The Spy Ring’s Methodology: Tactics and Information Gathered
In the Culper Ring’s early days, Abraham Woodhull frequently travelled to New York City under the cover of his occupation as a farmer delivering produce, or to visit his sister, who lived in the city. While in New York, he gathered information about the units in the city, their dispositions, and any news he overheard from talkative Loyalists and British officers.
It was valuable information, but close questioning by inquisitive British soldiers during one of those visits drove home the dangerousness of what he was doing, and how a single slip, wrong move, or simple bad luck, could send him to the gallows. So to reduce his exposure and the frequency of his travel from Long Island to New York and back, Woodhull began leaning more on recruiting spies in the city, and using their reports instead of his personal observations. An early recruit was his sister’s husband in New York, but his brother in law’s reports were often so vague as to be useless.

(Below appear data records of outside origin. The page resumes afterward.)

r2SCAN+rVV10 gives initially bare Cu(111), after adsorbing 18.2 Br per nm² (0.66 nm² cell) (remark: a rebuilt layer, which a real surface needn't reach; from a provisional projection) a mean Br-Cu ICOHP (added Br bonded to 3 Cu) of -1.24 eV and a mean Br-Cu bond order ICOBI (added Br bonded to 3 Cu) of 0.18.

RPBE//r2SCAN+rVV10 gives the reaction Zn (adatom) + Ga (top layer) → Zn (top layer) + Ga (adatom) (an adatom's exchange into the top layer) on clean (110) surface of GaP (periodic surface cell, 1.25 nm²) (remark: not checked against measurements) an activation barrier of 1.30 eV and a reverse barrier (from an intermediate) of 1.35 eV.

r2SCAN on r2SCAN+rVV10 geometries predicts that the reaction Si-CH3 + CH3OH → Si-OCH3 + CH4 of one molecule with one Si-CH3 bond in non-crystalline SiCN hydrogenated to 39 at.% H (cell formula Si₃₆N₂₂C₂₈H₅₄) (lowest-lying among such bonds considered) (remark: the same calculation in r2SCAN+rVV10 missed its lab check on reaction energies; the glass is a bond-switching model) has a reaction energy (from the free gas and the empty glass, with the by-product removed to the gas, negative if favourable) of -1.47 eV.

RPBE//rev-vdW-DF2 predicts that Al(CH₃)₂Cl* → Al(CH₃)Cl* + CH₃* on Mo(111) (remark: this method puts whole depositions too far uphill) has a reaction energy (each species adsorbed separately) of 0.10 eV.

r2SCAN with HSE06 band edges gives phosphorus on the tantalum site (PTa) in B-ditantalum pentoxide (C2/c) (remark: a further charge may be stable) a highest stable charge of 0.00 e and a lowest stable charge of -2 e.

ωB97M-V//ωB97X-D3(BJ) gives the gas-phase dissociative electron attachment e⁻ + TiCp(NH2)2 → Ti(NH2)2⁻ + Cp (remark: not checked against measurements) a thermochemical threshold energy at 0 K of 3.79 eV.

ωB97M-V//ωB97X-D3(BJ) predicts that gaseous NbS2 (name: niobium disulfide) has a Nb 4d share of the extra electron's orbital in the relaxed anion of 77 %, a S 3p share of the extra electron's orbital in the relaxed anion of 16 %, a share of the extra electron's orbital in the relaxed anion that lies outside the free atoms' occupied shells of 8 % and a root-mean-square radius of the extra electron's orbital in the relaxed anion of 1.6 Å.

ωB97M-V//ωB97X-D3(BJ) predicts that the gas-phase ion-pair formation e⁻ + Al(NEt2)2 → Al(NEt2)⁺ + NEt2⁻ + e⁻ (remark: not checked against measurements) has a thermochemical threshold energy at 0 K of 8.78 eV.

scalar-relativistic r2SCAN predicts that a two-atom system of uncharged Kr and Tl in free space (lowest state found, positive when the dipole vector (− to +) points toward Tl) has a dipole moment (0.35 Å apart) of -3.02 D, a dipole moment (0.4 Å apart) of -1.62 D, a dipole moment (0.45 Å apart) of 1.16 D, a dipole moment (0.5 Å apart) of 0.87 D, a dipole moment (0.6 Å apart) of -2.17 D and a dipole moment (0.7 Å apart) of -3.74 D.

HSE06 on r2SCAN geometries predicts that an O atom (bonded to 1 In and 2 Ga; 2.97 Å from the defect) at interstitial H (charge -1; as H on metal; nearest metals In at 1.9 Å, In at 2.0 Å, Ga at 2.6 Å, In at 2.9 Å and Ga at 3.4 Å) in amorphous InGaO_x (In/Ga = 1/1) (remark: such values missed their lab check; a learned potential made the glass; usually not the lowest form at this charge; includes a lasting rearrangement of the glass) has a quadrupole coupling C_Q of ¹⁷O of -4.34 MHz.

transition-state theory on rev-vdW-DF2//r2SCAN+rVV10 predicts that the reaction HfCp(NMe2)3 → C11H22HfN3* + H* (by C-H scission; HfCp(NMe2)3 = (cyclopentadienyl)tris(dimethylamido)hafnium) at a full inhibitor layer of iodoethane (bound by EtI → C2H4* + I* + ½ H2; 2.7 per nm²), less one molecule per cell, on clean (110) surface of tungsten (1.48 nm² periodic slab, gas held at 10 Pa) (remark: not checked against measurements; an unconfirmed saddle; the inhibitors move aside, over an unknown barrier; the reference layer relaxed to a lower form; with estimated vibrations) has a Arrhenius activation energy of the reaction from the adsorbed state (250 °C) of 0.68 eV, a log10 of the rate constant of the reaction from the adsorbed state in s⁻¹ (250 °C) of 6.5, a log10 of the reverse rate constant in s⁻¹ (250 °C) of 1.1 and a log10 of the reaction probability per collision (250 °C) of -6.1.

HSE06 gives LiNi₂Si (Fm3̄m) (DFT-r2SCAN optimised crystal structure) a mean Fermi velocity of 8.16 ×10⁵ m/s.

HSE06-D3(BJ)//r2SCAN+rVV10 predicts that the etch step CH3F(g) → CH3 (on 1 O) + F (on 1 Ti) (CH3F breaking its C-F bond) on bare rutile TiO2(110) (1.15 nm² cell) (remark: not checked against measurements; sensitive to the slab's thickness) has an activation barrier (from the adsorbed state) of 1.98 eV, a transition-state energy (relative to the separated reactants) of 1.31 eV and a reverse barrier of 3.11 eV.

HSE06 predicts that a Si dangling bond with two Si back bonds and one O back bond near the Si(001)/SiO₂ interface after H addition (distance from interface 1 into the Si: 1.3 Å) (remark: one site in one model; a lower structure may be missing; this method missed its lab check) has a passivation reaction energy (negative if exothermic) exchanging atoms with H2 molecules (Fermi level at mid-gap of Si) of -1.36 eV.

ωB97M-V//ωB97X-D3(BJ) gives the gas-phase dissociative electron attachment e⁻ + BCl2(acac) → BCl2 + acac⁻ (acac: acetylacetonato) (remark: not checked against measurements) a thermochemical threshold energy at 0 K of 3.12 eV.

scalar-relativistic Hartree-Fock predicts that a two-atom system of uncharged Lu and Hf in free space (lowest state found, E(AB) − E(A) − E(B)) (remark: not checked against measurements; lacks spin-orbit coupling, which matters here) has an interaction energy (1.1 Å apart) of 161.0 eV, an interaction energy (1.2 Å apart) of 102.6 eV, an interaction energy (1.3 Å apart) of 67.03 eV, an interaction energy (1.4 Å apart) of 44.28 eV, an interaction energy (1.5 Å apart) of 29.43 eV and an interaction energy (1.6 Å apart) of 19.76 eV.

Initially, Woodhull would gather the information from New York City, return with it to Setauket, Long Island, then deliver it to Caleb Brewster, who delivered it to Benjamin Tallmadge, who delivered it to George Washington. It was a time consuming process that was eventually shortened by using couriers to collect the information in New York and speedily get it to Setauket, 55 miles away. The process was further shortened by the use of express riders to transmit the intelligence from Tallmadge to Washington.
A neighbor and friend of Woodhull in Setauket, Anna Strong, used her laundry as a code to coordinate between Brewster and Woodhull as to when intelligence was ready to gather, and where it should be collected. When Brewster was in the area, ready to pick up Woodhull’s reports, Anna would hang a black petticoat in her laundry as a signal to Woodhull. Woodhull would then finish compiling a report, and stash it in a prearranged hiding spot in one of six coves near Setauket. Anna would then hang up white handkerchiefs to dry, their number corresponding to the number of the cove where Woodhull had stashed the report. Brewster would then go to the correct cove, pick up the report, and deliver it across the Long Island Sound to Tallmadge in Connecticut.